An agile, dynamic high-trust team requires much more than honesty. It requires candor.
Candor is the willingness to speak the truth as you understand it without prompting.
At the Navy Fighter Weapons School (aka “Topgun”) and the Navy Flight Demonstration Squadron (aka “Blue Angels”), everyone knows it is their responsibility, their duty to speak up if they disagree, if they see an issue that needs resolved. This certainly applies in the air and equally on the ground as they move rapidly through their hectic schedules of meetings, briefings, and flying.
Woe be to someone who recognized a problem and didn’t speak up while flying or during a decision meeting.
This emphasis on candor is supported by a culture of respect for differences of opinion and the value in getting all the cards on the table.
The leader nurtures this culture by ensuring everyone has the opportunity to speak up and when a contrary view is expressed, it is welcomed and given consideration. The Blue Angels have a ritual of “going ’round the room,” calling on each attendee for any final comments before a decision is made.
To have someone sitting silent with an opposing view not expressed risks the team making a bad decision and is the organizational version of aerodynamic drag on an airplane.
Bob Frisch and Cary Greene address this in an HBR article:
Most bosses assume that, when they directly ask for feedback, people will offer their thoughts candidly and directly. It’s great when that happens. But it often doesn’t, especially in public settings and high-stakes situations. If you get unanimous, but mostly unvoiced, support for a decision that you thought might be contentious, it should be a warning sign.
Why do people hold back from weighing in? In some cases, junior people may hesitate to disagree with bosses or senior colleagues. In others, the most powerful team members may be disinclined, for political or other reasons, to express candid opinions in front of the group because they know they can always get access to decision-makers or launch a covert campaign to sway support their way after the fact.
How can you prevent this from happening? Set one key ground rule: “Silence denotes agreement” or “qui tacet consentire videtur,” as it’s been known for centuries.
These three words do a great job of forcing people to open up, no matter how reluctant (or passive-aggressive) they may be feeling. Explain to people that if they don’t say anything when given a proposal or plan, they’re voting “yes” to it. Silence doesn’t mean “I’m not voting” or “I reserve the right to weigh in later.” It means “I’m completely on board with what’s being discussed.”
Sometimes the establishment and reinforcement of “silence denotes agreement” as a ground rule is enough to get the opinions flowing. But if you sense that some participants are still finding it difficult to express themselves freely, consider the following tactics, which allow perspectives to be aired in a way that focuses on the ideas rather than the individuals voicing them.
- Take anonymous polls. Ask people to write down questions or concerns on index cards, put them into a bowl and read them aloud without using names. Better yet use a polling app or device to query meeting participants and see their answers in real time.

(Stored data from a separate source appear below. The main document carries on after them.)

O2 moved by 0.00008 0.01500 0.00000
B1 0.00162 -0.00296 0.00265
B2 0.09478 0.28479 -0.01101
B3 0.00269 -0.00510 -0.00384
B4 -0.00373 -0.00943 -0.00341
B5 0.00014 0.00258 0.00021
B6 -0.00618 -0.02330 -0.00059
B7 -0.00498 -0.00293 0.00483
B8 0.00060 0.02151 -0.00235
O1 -0.00162 0.00045 -0.00263
O2 -0.13887 -0.48477 0.04124
O3 0.00112 0.00083 -0.00207
O4 0.06627 0.01858 0.00324
O5 -0.00160 0.00229 -0.00139
O6 -0.01764 0.02451 0.00394
O7 -0.00001 0.00124 0.00243
O8 -0.00084 0.00676 0.00528
O9 -0.00105 0.00306 0.00200
O10 0.01342 0.00022 -0.02337
O11 0.00106 -0.00103 0.00635
O12 0.00208 0.00820 -0.00234
O13 -0.00024 -0.00177 0.00187
O14 0.00467 0.01789 -0.00127
O15 0.00149 -0.00162 -0.00016
O16 0.00332 0.03629 0.00943
O17 0.00026 0.00066 -0.00079
O18 -0.00434 0.10913 -0.01200
O19 0.00152 -0.00078 -0.00694
O20 -0.00748 -0.00948 -0.00694
O21 0.00208 -0.00538 -0.00393
O22 -0.00017 0.00216 0.00626
O23 0.00060 0.00765 -0.00340
O24 -0.00393 -0.01095 0.01414
Ga1 -0.00046 -0.00474 -0.00004
Ga2 -0.00770 0.02836 -0.01174
Ga3 -0.00008 0.00712 0.00555
Ga4 0.00850 -0.01665 -0.02300
Ga5 -0.00400 -0.02988 0.00975
Y1 0.00090 0.02792 0.00247
Y2 -0.00078 -0.00752 0.00505
Y3 -0.00143 0.00610 -0.00351

O2 moved by -0.00008 -0.01500 0.00000
B1 0.00176 0.00000 -0.00003
B2 -0.11190 -0.30911 0.00910
B3 -0.00254 -0.00150 0.00598
B4 0.00040 0.01241 0.00086
B5 -0.00091 0.00057 0.00172
B6 0.01305 0.02384 0.00001
B7 -0.00205 0.00233 -0.00429
B8 0.00016 -0.02459 0.00034
O1 -0.00079 -0.00198 0.00203
O2 0.15601 0.51037 -0.03773
O3 0.00127 -0.00049 0.00136
O4 -0.06437 -0.01886 -0.00190
O5 -0.00111 0.00190 0.00024
O6 0.01292 -0.01998 -0.00332
O7 -0.00254 -0.00056 -0.00363
O8 -0.00153 -0.00714 -0.00466
O9 0.00112 -0.00240 -0.00141
O10 -0.01327 -0.00149 0.02316
O11 0.00149 0.00458 -0.00679
O12 0.00033 -0.00674 0.00294
O13 -0.00038 -0.00016 -0.00171
O14 -0.00732 -0.02130 0.00094
O15 0.00112 0.00016 -0.00084
O16 -0.00173 -0.03342 -0.00640
O17 -0.00021 0.00050 0.00070
O18 0.00443 -0.11314 0.01180
O19 -0.00298 -0.00150 0.00409
O20 0.00499 0.01088 0.00802
O21 0.00233 0.00103 0.00339
O22 0.00285 -0.00632 -0.00515
O23 0.00211 -0.00423 0.00384
O24 0.00453 0.01302 -0.01422
Ga1 -0.00103 0.00330 -0.00001
Ga2 0.00374 -0.02949 0.00514
Ga3 0.00234 -0.00188 -0.00235
Ga4 -0.00718 0.01800 0.02317
Ga5 0.00416 0.03000 -0.01003
Y1 -0.00148 -0.02801 -0.00285
Y2 0.00078 0.00755 -0.00500
Y3 0.00142 -0.00615 0.00349

O2 moved by 0.00005 0.00398 0.01446
B1 0.00222 -0.00068 -0.00056
B2 0.03017 0.07109 0.07390
B3 -0.00069 -0.01896 -0.00138
B4 -0.00110 0.00023 -0.00095
B5 -0.00039 0.00063 -0.00242
B6 0.00115 -0.00400 0.00080
B7 -0.00608 0.00519 0.00164
B8 -0.00106 -0.00007 0.00088
O1 -0.00066 -0.00228 0.00259
O2 -0.09882 -0.09686 -0.13876
O3 0.00064 0.00074 0.00329
O4 0.02509 0.00182 -0.02836
O5 -0.00228 0.00202 0.00411
O6 -0.00177 0.00810 -0.01044
O7 0.00101 0.00688 0.00475
O8 -0.00148 0.00141 0.00036
O9 -0.00170 0.00655 -0.00008
O10 -0.00610 -0.01206 0.01185
O11 0.00347 0.00747 0.02592
O12 0.00176 -0.00032 -0.00051
O13 0.00091 0.00034 0.00697
O14 -0.00058 0.00270 -0.00226
O15 0.00186 0.00105 0.00495
O16 0.00208 0.00903 -0.00196
O17 -0.00143 -0.00135 0.00473
O18 0.00074 0.01649 -0.02337
O19 0.00081 -0.00330 -0.00375
O20 0.01011 0.00012 0.01361
O21 0.00376 -0.01043 0.00370
O22 0.00074 0.00003 0.00056
O23 0.00044 0.00141 -0.00095
O24 -0.00657 0.01046 0.01554
Ga1 -0.00124 -0.00581 -0.00852
Ga2 0.00443 -0.00239 0.03073
Ga3 0.00067 0.01107 -0.00946
Ga4 0.00365 -0.00924 0.00419
Ga5 -0.00175 -0.00730 0.00694
Y1 0.03793 0.01024 0.03678
Y2 0.00094 0.00577 -0.00888
Y3 -0.00090 -0.00582 -0.01617

O2 moved by -0.00005 -0.00398 -0.01446
B1 0.00117 -0.00230 0.00319
B2 -0.03007 -0.06339 -0.07453
B3 0.00078 0.01190 0.00364
B4 -0.00230 0.00272 -0.00171
B5 -0.00038 0.00256 0.00431
B6 0.00590 0.00447 -0.00140
B7 -0.00101 -0.00558 -0.00099
B8 0.00191 -0.00310 -0.00292
O1 -0.00174 0.00074 -0.00317
O2 0.09353 0.09069 0.13647
O3 0.00173 -0.00038 -0.00403
O4 -0.02208 -0.00216 0.02994
O5 -0.00043 0.00219 -0.00525
O6 -0.00258 -0.00368 0.01085
O7 -0.00354 -0.00604 -0.00594
O8 -0.00090 -0.00175 0.00043
O9 0.00175 -0.00570 0.00055
O10 0.00614 0.01110 -0.01191
O11 -0.00090 -0.00367 -0.02545
O12 0.00067 0.00187 0.00113
O13 -0.00154 -0.00225 -0.00677
O14 -0.00206 -0.00605 0.00193
O15 0.00077 -0.00252 -0.00589
O16 -0.00063 -0.00661 0.00484
O17 0.00148 0.00246 -0.00476
O18 -0.00075 -0.01681 0.02287
O19 -0.00220 0.00091 0.00076
O20 -0.01304 0.00143 -0.01291
O21 0.00073 0.00581 -0.00417
O22 0.00195 -0.00425 0.00068
O23 0.00218 0.00201 0.00121
O24 0.00752 -0.00878 -0.01606
Ga1 -0.00025 0.00421 0.00850
Ga2 -0.00687 -0.00221 -0.03400
Ga3 0.00159 -0.00559 0.01255
Ga4 -0.00217 0.01066 -0.00446

For electrons, axes 1, 2 and 3 lie along [1 0 0], [0 −1 0] and (0.97, 0.00, 0.25).

| T (K) | Per cm³ | S₁ | S₂ | S₃ | A₂₃ | A₁₃ | A₁₂ | r₁ | r₂ | r₃ |
| --- | --- | --- | --- | --- | --- | --- | --- | --- | --- | --- |
| 300 | 10¹⁷ | 2.389 | 1.912 | 1.414 | 2.711 | 3.382 | 4.572 | 1.00 | 1.00 | 1.00 |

- Heat map the topic. Put poster-size charts of the components of an idea or plan on the wall. Ask participants to place yellow dots on the charts where they have a question, and red dots where they have a significant concern. Use the dots to guide the conversation.
- Break up a big group. People are more likely to participate in small group discussions. So divide people into teams with specific instructions to discuss any challenges to the proposal at hand. Appoint a representative from each group to summarize their and their colleagues’ thoughts.
- Ask them to empathize. People are often more willing to speak on others’ behalf than their own. So when you solicit opinions with a question like “What objections or concerns might your direct reports have?” it can open the floodgates of reaction. That’s because it allows those in the room to externalize criticism. It’s not what they don’t like. It’s what they think their people won’t like.
When you enforce the discipline of “silence denotes agreement” and use the tactics above, everyone is incentivized to say what they really think immediately, and discuss it openly, rather than flagging problems after the fact.
Be a High-Trust Leader: develop a culture of candor that drives engagement and ownership of decisions.